Even in 2022, sexism in the workplace still exists, and it is primarily directed toward women.
Women face discrimination and inequality in the workplace at many levels, including pay, promotions, and job responsibilities. This article explores some ways to respond if you suspect a situation or process at work has sexist elements.
- Speak up. If you see something wrong, say something. Don’t allow yourself to remain silent if you feel a situation is unfair or discriminatory. You might not be able to stop the problem right away, but at least you’ll be doing your part to prevent future discrimination.In some cases, a sexist comment or process is made on accident out of ignorance and can be easily corrected once attention is brought to the issue. In other cases, the sexist practice or language is deliberate and may require escalating the issue to management or to HR.

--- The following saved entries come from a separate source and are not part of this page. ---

compound, symmetry, case, functional, remark, E_vac − E_VBM [eV]
MgZrN2, P63/mmc, "(0001) surface, from the bulk band edges", ML-r2SCAN, -, 3.0
SrCa2Br3F3, C2, "(11-1) surface, from the bulk band edges", ML-HSE06, -, 7.6
BaSrCrF₇ (barium strontium chromium fluoride), No. 13, "(001) slab, from the bulk band edges", ML-HSE06, -, 7.0
In₆VO₇F₂₁, No. 43, "(110) slab, from the bulk band edges", ML-r2SCAN+rVV10, -, 8.7
Zn₄CdSe₄Te, No. 146, "(011̄5) slab, from the bulk band edges", ML-r2SCAN, -, 5.7
TiNbO₄ (titanium niobium oxide), No. 30, "(010) slab, from the bulk band edges", ML-r2SCAN+U, -, 4.8
Tb₃InSe₆ (terbium indium selenide), No. 58, "(010) slab, from the bulk band edges", ML-HSE06, 4f levels left out, 6.0
NH4(HF)3F, R3c, "(01-15) surface, from the bulk band edges", ML-HSE06, -, 10.2
Ni₂OF₂, No. 12, "(100) slab, from the bulk band edges", ML-r2SCAN+rVV10, -, 6.3
InTiBr3, P-1, "(011) surface, from the bulk band edges", ML-r2SCAN+U+rVV10, -, 5.1
La₂B₄O₉, No. 2, "(010) slab, from the bulk band edges", ML-r2SCAN, -, 6.8
SrBi₂Se₄ (strontium bismuth selenide), No. 63, "(130) slab, from the bulk band edges", ML-HSE06, -, 5.0
ZrGeH₄C₁₀O₁₀, No. 119, "(310) slab, from the bulk band edges", ML-HSE06, -, 7.5
Sr4MoWO10, R3m, "(10-11) surface, from the bulk band edges", ML-r2SCAN, -, 5.6
CuBiS₂ (copper bismuth sulfide), No. 166, "(101̄4) slab, from the bulk band edges", ML-r2SCAN, -, 4.7
HgSrAs₂O₇, No. 2, "(11̄0) slab, from the bulk band edges", ML-HSE06, -, 7.9
MgCdSb₂ (magnesium cadmium antimonide), No. 19, "(011) slab, from the bulk band edges", ML-r2SCAN, -, 4.7
Pb₇PtTi₁₆O₄₀ (lead platinum titanium oxide), No. 38, "(100) slab, from the bulk band edges", ML-r2SCAN, -, 4.9
CrSnNbO6, P42nm, "(110) surface, from the bulk band edges", ML-HSE06, -, 8.2
β-SnCsI₃, -, "(100) slab, from the bulk band edges", ML-HSE06, -, 4.6
SrTe (strontium telluride), No. 225, "(100) slab, from the bulk band edges", ML-HSE06, -, 4.9
MnWO₄ (manganese tungsten oxide), No. 198, "(100) slab, from the bulk band edges", ML-HSE06, -, 7.5
Pb₂Ta₂O₇ (lead tantalum oxide), No. 15, "(150) slab, from the bulk band edges", ML-r2SCAN+rVV10, -, 6.2
Ca2MnO4, Pbam, "(201) surface, from the bulk band edges", ML-HSE06, -, 5.6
{"formula": "amorphous Hf53Ti27Ta20 oxide", "xc": "ML-r2SCAN with HSE06's shift", "remark": "a learned potential made the glass; this method failed a lab check", "predicted Tauc bandgap Eg [eV]": 4.34}
{"formula": "LaV2", "sg": "P6_3/mmc", "xc": "ML-DFT-r2SCAN", "plasma energy [eV]": 2.61}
Ca₂Pt₃GaSn₄ (space group P4̄m2, tetragonal) by ML-DFT-r2SCAN => estimated band gap 0.00 eV
InSe (space group R3m), Sn on Se's site, in the growth that favours it most by ML-r2SCAN+rVV10 with HSE06 band edges (remark: further charges may be stable) => formation energy with Fermi level in mid gap 1.73 eV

{"compound": "orthorhombic Ga₆Mn₉Ti₇", "space_group": "#65", "method": "ML-r²SCAN", "solar absorptance of an opaque sample [%]": 43.6}
{"compound": "orthorhombic Bi₄Pb₃Rh₃", "space_group": "#63", "method": "ML-r²SCAN", "magnetic moment [μB/atom]": 0.000}
{"compound": "LaCuOS(001)/trigonal La₂O₃(0001) stack", "method": "ML-r2SCAN+rVV10", "interfacial dipole [eV]": 0.75}
{"compound": "tetragonal Na₂Se", "space_group": "#109", "method": "ML-r²SCAN", "magnetic moment [μB/atom]": 0.000}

{"formula": "Al₃H₁₉C₁₃N₇F₁₁", "sg": "#11", "xc": "ML-r2SCAN+rVV10", "effective mass of electrons [m0]": 4}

Sr₃Si₉B₃₆C in No. 160 / ML-DFT (r2SCAN) / formation energy from the elements -0.24 eV per atom
TiCr in No. 11 / ML-DFT (r2SCAN) / formation energy from the elements 0.08 eV per atom
Li₂Zn₃SiTe₆ in No. 5 / ML-hybrid DFT (HSE06) / formation energy from the elements -0.62 eV per atom
Ga₁₀Te₂₁As₃Pt₃₀ in No. 229 / ML-DFT (r2SCAN) / formation energy from the elements -0.37 eV per atom
Ca₁₄LiVO₁₆ in No. 123 / ML-r2SCAN+U / formation energy from the elements -3.17 eV per atom
C₁₂H₁₂Sb₂ in No. 2 / ML-r2SCAN+rVV10 / formation energy from the elements 0.05 eV per atom
DyCdIr in No. 189 / ML-DFT (r2SCAN) / formation energy from the elements -0.65 eV per atom
Li₄MnV₈Co₄SiRu in No. 44 / ML-DFT (r2SCAN) / formation energy from the elements -0.12 eV per atom
Rb₅Al₆Sb₄ in No. 20 / ML-DFT (r2SCAN) / formation energy from the elements -0.35 eV per atom
TiSn₂O₆ in No. 4 / ML-DFT (r2SCAN) / formation energy from the elements -2.35 eV per atom
In₂Ge₂S₃ in No. 156 / ML-r2SCAN+rVV10 / formation energy from the elements -0.45 eV per atom
Tl₂MnI₄ in No. 121 / ML-r2SCAN+U+rVV10 / formation energy from the elements -0.73 eV per atom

Values estimated by a neural network for real and hypothetical materials (not first-principles results)

[ML-r2SCAN+rVV10 with HSE06 band edges] Fm-3m Pt(100) on P63/mmc InSe(0001) (remark: this method failed a lab check): n-type Schottky barrier = 0.2 eV
[ML-r2SCAN+rVV10] amorphous Zn39In30Ti18Ga13 oxide (remark: a learned potential made the glass): formation energy per atom = -2.1 eV atom⁻¹
[ML-GGA-PBEsol] BaSr2ZrSbAs4 (Cmc21): ρ(300 K) = 91 μΩ-cm
[ML-r2SCAN+rVV10] Bi2Sb2TeSe5O2 (Cm, no. 8): shear modulus G = 17 GPa
[ML-HSE] melt-quenched amorphous Ge32Se68 (at.%) (remark: a learned potential made the glass): estimated Eg excluding tail states = 2.3 eV
[ML-r²SCAN] Ba(NH3)(BH4)2 (Pnma, no. 62): me* = 1.2 m₀
[ML-r²SCAN] a-Zr77Ni23 (at.%) (remark: a learned potential made the glass): mass density (ρ) = 6.9 g/cm^3
[ML-r2SCAN+rVV10 with HSE06 band edges] monolayer Sb2Te3 on NbSe2 (remark: this method failed a lab check): n-type Schottky barrier = 0.6 eV
[ML-r²SCAN] Zn3Si2Ni2S5 (P21, no. 4): r2SCAN high-frequency relative permittivity = 12
[ML-r2SCAN+rVV10] RbY2Al2InS9 (P-1, no. 2), temperature: 300 K: isotopically pure κph = 1.1 W/m·K
[ML-HSE06 with spin–orbit coupling] AlP/GaAs0.0625Sb0.9375 heterojunction, (110) orientation, at the in-plane lattice constant of InAs (remark: this method failed a lab check): valence-band offset (AlP minus GaAs0.0625Sb0.9375) = -1.1 eV
[ML-r2SCAN+rVV10] Na2CeAg2Se4 (C2/m, no. 12): hole effective mass mp* = 1.2 m₀
[ML-r2SCAN+rVV10] amorphous Sb4S65Te31 (remark: a learned potential made the glass): modulus of elasticity = 15 GPa
[ML-r2SCAN with HSE06 band edges] film of AuGa on AlAs(110) (remark: this method failed a lab check): n-type Schottky barrier = 1.1 eV
[ML-GGA-PBEsol] Ti6InAs (Pm-3, no. 200): ΔEf = -0.4 eV atom⁻¹
[ML-r²SCAN] Pb in Ag at 800 K: ΔG_seg (bulk → GB) = -0.3 eV
[ML-r2SCAN with HSE06 band edges] HgBeSe2 (I-42d, no. 122), Co_Hg center, at the chemical potential limit most favorable to the defect (remark: further charges may be stable): midgap formation energy = 0.2 eV
[ML-r2SCAN+rVV10] amorphous Si23As33Se21S23 (remark: a learned potential made the glass): mass density (ρ) = 3.2 g/cm^3
[ML-r²SCAN] melt-quenched amorphous Ni62N38 (at.%) (remark: a learned potential made the glass; the modulus is about 15% above a fully relaxed glass's): modulus of elasticity = 107 GPa
[ML-r²SCAN] largely disordered CuHf on amorphous ZrO2 (remark: a learned potential made the glass; this method failed a lab check): eWF = 3.6 eV
[ML-r2SCAN+rVV10] melt-quenched amorphous Sn17Ge5As18Te60 (at.%) (remark: a learned potential made the glass): formation energy per atom = 0.0 eV atom⁻¹
[ML-r²SCAN] Ba6RhN (C2/m), neutral N vacancy, N-rich: defect formation energy = 1.9 eV
[ML-HSE] InSbS3 (Pnma, no. 62), Cr_In center (remark: further charges may be stable): acceptor level (0/-1) above Ev = 1.6 eV
[ML-r2SCAN+rVV10] MnNb2Se6 (C2/m, no. 12), (20-1) slab: work function = 5.3 eV
[ML-r2SCAN+rVV10] BiSI (C2/m), (201) surface: surface energy γ = 0.2 J/m2
[ML-r2SCAN+rVV10] RbMgAlP2 (P-1, no. 2), temperature: 300 K: isotopically pure κph = 3 W/m·K
[ML-r2SCAN+rVV10 with HSE06 band edges] cubic RbF(100) contacted by orthorhombic Pt3Ge2(100) (remark: this method failed a lab check): n-type Schottky barrier = 2.9 eV
[ML-r²SCAN] Tl2Zn3Se4 (R3m, no. 160): r2SCAN high-frequency relative permittivity = 8
[ML-r²SCAN] Te(SH)2 (Fdd2, no. 43), (010) slab: IP = 5.7 eV
[ML-r²SCAN] Th3W4N12 (Im-3, no. 204), (100) slab: surface energy γ = 1.6 J/m2
[ML-r2SCAN+rVV10] SrO(001) (rock salt type)–TiN(001) interface (remark: this method failed a lab check): interfacial cleavage energy = 0.7 J/m2
[ML-r2SCAN+rVV10] tetragonal CdZnTe2(100) [zincblende (110)]/NaC(101) (Immm) stack (remark: this method failed a lab check): work of separation (WoS) = 0.3 J/m2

# ML estimates for materials that may not exist (not simulated directly)

Crystal	Functional	Remark	Unrelaxed work of separation [J/m²]
TiLu on amorphous Al2O3	ML-r2SCAN meta-GGA	a learned potential made the glass	4.04
crystalline TaWN2 deposited on amorphous zirconia	ML-r2SCAN meta-GGA	a learned potential made the glass	1.37
Ru3Pt on amorphous ZrO2	ML-r2SCAN meta-GGA	a learned potential made the glass	1.96
Pt3Pd deposited on amorphous zirconia, with 4.5 O/nm² at the interface	ML-r2SCAN meta-GGA	a learned potential made the glass	2.15
crystalline Al3Re deposited on amorphous zirconia	ML-r2SCAN meta-GGA	a learned potential made the glass	2.48
La3W deposited on amorphous zirconia	ML-r2SCAN meta-GGA	a learned potential made the glass	3.56
NbCa deposited on amorphous hafnium silicate	ML-r2SCAN meta-GGA	a learned potential made the glass	2.53
Mo3Tc deposited on amorphous hafnium oxide	ML-r2SCAN meta-GGA	a learned potential made the glass	2.73
crystalline BaTi deposited on amorphous hafnium oxide, with 7 O/nm² at the interface	ML-r2SCAN meta-GGA	a learned potential made the glass	2.92
IrAu on amorphous ZrO2	ML-r2SCAN meta-GGA	a learned potential made the glass	0.74
Be3Pt deposited on amorphous alumina	ML-r2SCAN meta-GGA	a learned potential made the glass	2.92
crystalline Ir3Ca deposited on amorphous alumina, with 2 O/nm² at the interface	ML-r2SCAN meta-GGA	a learned potential made the glass	2.53
crystalline Zr3HfN4 on amorphous Al2O3	ML-r2SCAN meta-GGA	a learned potential made the glass	1.28
Pt3Lu deposited on amorphous zirconia	ML-r2SCAN meta-GGA	a learned potential made the glass	2.43
crystalline Hf3MgC4 deposited on amorphous alumina, with 4.5 O/nm² at the interface	ML-r2SCAN meta-GGA	a learned potential made the glass	2.86
crystalline Nb3MoN4 deposited on amorphous hafnium silicate	ML-r2SCAN meta-GGA	a learned potential made the glass	1.25
largely disordered La on amorphous Al2O3	ML-r2SCAN meta-GGA	a learned potential made the glass	3.67
crystalline Mo3Ti on amorphous ZrO2	ML-r2SCAN meta-GGA	a learned potential made the glass	3.19
crystalline HfZrN2 deposited on amorphous silica	ML-r2SCAN meta-GGA	a learned potential made the glass	0.79
Pt3Ni on amorphous ZrO2 with 2 O/nm² between them	ML-r2SCAN meta-GGA	a learned potential made the glass	2.10
crystalline TaWN2 on amorphous Al2O3	ML-r2SCAN meta-GGA	a learned potential made the glass	1.18
largely disordered thallium deposited on amorphous alumina	ML-r2SCAN meta-GGA	a learned potential made the glass	0.32
largely disordered Au3Zr deposited on amorphous zirconia, with 7 O/nm² at the interface	ML-r2SCAN meta-GGA	a learned potential made the glass	4.30
crystalline Mo3Mg on amorphous HfO2	ML-r2SCAN meta-GGA	a learned potential made the glass	2.50
largely disordered AlTa deposited on amorphous hafnium silicate, with 2 O/nm² at the interface	ML-r2SCAN meta-GGA	a learned potential made the glass	1.89
ZrNb deposited on amorphous alumina	ML-r2SCAN meta-GGA	a learned potential made the glass	3.43
Hf3Ba deposited on amorphous zirconia	ML-r2SCAN meta-GGA	a learned potential made the glass	2.84
crystalline Pt3Ni on amorphous Al2O3	ML-r2SCAN meta-GGA	a learned potential made the glass	1.22
TlTa deposited on amorphous silica	ML-r2SCAN meta-GGA	a learned potential made the glass	0.17
crystalline BiNb on amorphous Al2O3 with 2 O/nm² between them	ML-r2SCAN meta-GGA	a learned potential made the glass	1.35
Pb3Fe deposited on amorphous hafnium oxide, with 2 O/nm² at the interface	ML-r2SCAN meta-GGA	a learned potential made the glass	1.19
crystalline Ta3TiN4 deposited on amorphous zirconia	ML-r2SCAN meta-GGA	a learned potential made the glass	1.92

- Document everything. It’s important to document everything that happens in the workplace that feels unfair or discriminatory. This includes any sexist behavior you witness or hear about. Keep a journal or take notes during meetings so you can refer back to them later. Also, keep track of who said what and when. That way, it is not a matter of “he said, she said” but actual objective observations of the issue.
- Contact HR or the legal department. If you feel uncomfortable reporting an incident of sexism, talk with your supervisor or human resource representative first. They will help you determine whether there is anything you need to report. You should also contact your legal counsel if you think you might be facing discrimination.
- Know your own boundaries. If you find yourself in a situation that feels feels discriminatory or sexist, and the situation does not resolve itself even after you address it or speak to management or HR about the issue, you should determine what personal boundaries you need to set. This could range from removing yourself from a certain project to leaving the position entirely. There is no right answer to whether you need to establish boundaries, but if you regularly feel uncomfortable or discriminated against, then it may fall on your shoulders to take action.